§ WHAT YOU ARE ASKED TO DO:
Take each line of the records below that contains the string "lowest" and copy it.

(Stored data)
Calculated properties

- La4SiO8 in C2/m, no. 12: SevenNet-0 (machine-learned potential) (remark: without LO-TO splitting) maximum zone-center phonon frequency (no LO-TO splitting) 936 1/cm
- Cu2GeSSe2 in Cmc21: PET-MAD-S 1.6 (machine-learned potential) lowest q = 0 optical phonon frequency ν_opt (minus sign if imaginary) 52.51 1/cm
- BaCa2GaO4F in I4/mcm, no. 140: HSE06 theoretical bandgap 5.90 eV
- Sc3Sb2Te in P-3m1: r2SCAN E_f -1.22 eV/atom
Computed values

compound	symmetry	theory	volume [Å³/atom]	experiment
GaN2OP	P2_1, no. 4	DFT-r2SCAN	12.5	-
In2O9RhVZn2	C222_1, no. 20	DFT-HSE06	11.3	-
CsGeSe2	C2/m, no. 12	r2SCAN+rVV10	35.2	-
Cu3MoO6	Pa-3, no. 205	r2SCAN+U	11.7	-
CuO2Y	P2/c, no. 13	r2SCAN+U	14.5	-
CoLiO18Sr6Ta4	P-3, no. 147	r2SCAN+rVV10	12.4	-
AuGdO3	Pbcm, no. 57	DFT-r2SCAN	13.8	-
K2HfReO6	Fm-3m	vdW-DF-cx	12.8	-
BaO9V4	P4/n, no. 85	r2SCAN+U	14.7	BaO9V4 (P2/c): volume = 11.73 Å³/atom (250 K, diffraction)
CaTc2Ge2	Imma	DFT-r2SCAN	18.8	-
CuAuWTe4	P21/m	DFT-r2SCAN	27.7	-
HfN4Ti3	Pm-3m, no. 221	DFT-r2SCAN	10.1	-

Simulation summary

MACE-MPA-0+D3(BJ) (machine-learned potential) gives Sb₃Se₃O₂ (No. 139) a lowest ω_opt(Γ) (< 0 if imaginary) of -85.66 1/cm.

§ RESULT BELOW:
- Cu2GeSSe2 in Cmc21: PET-MAD-S 1.6 (machine-learned potential) lowest q = 0 optical phonon frequency ν_opt (minus sign if imaginary) 52.51 1/cm
MACE-MPA-0+D3(BJ) (machine-learned potential) gives Sb₃Se₃O₂ (No. 139) a lowest ω_opt(Γ) (< 0 if imaginary) of -85.66 1/cm.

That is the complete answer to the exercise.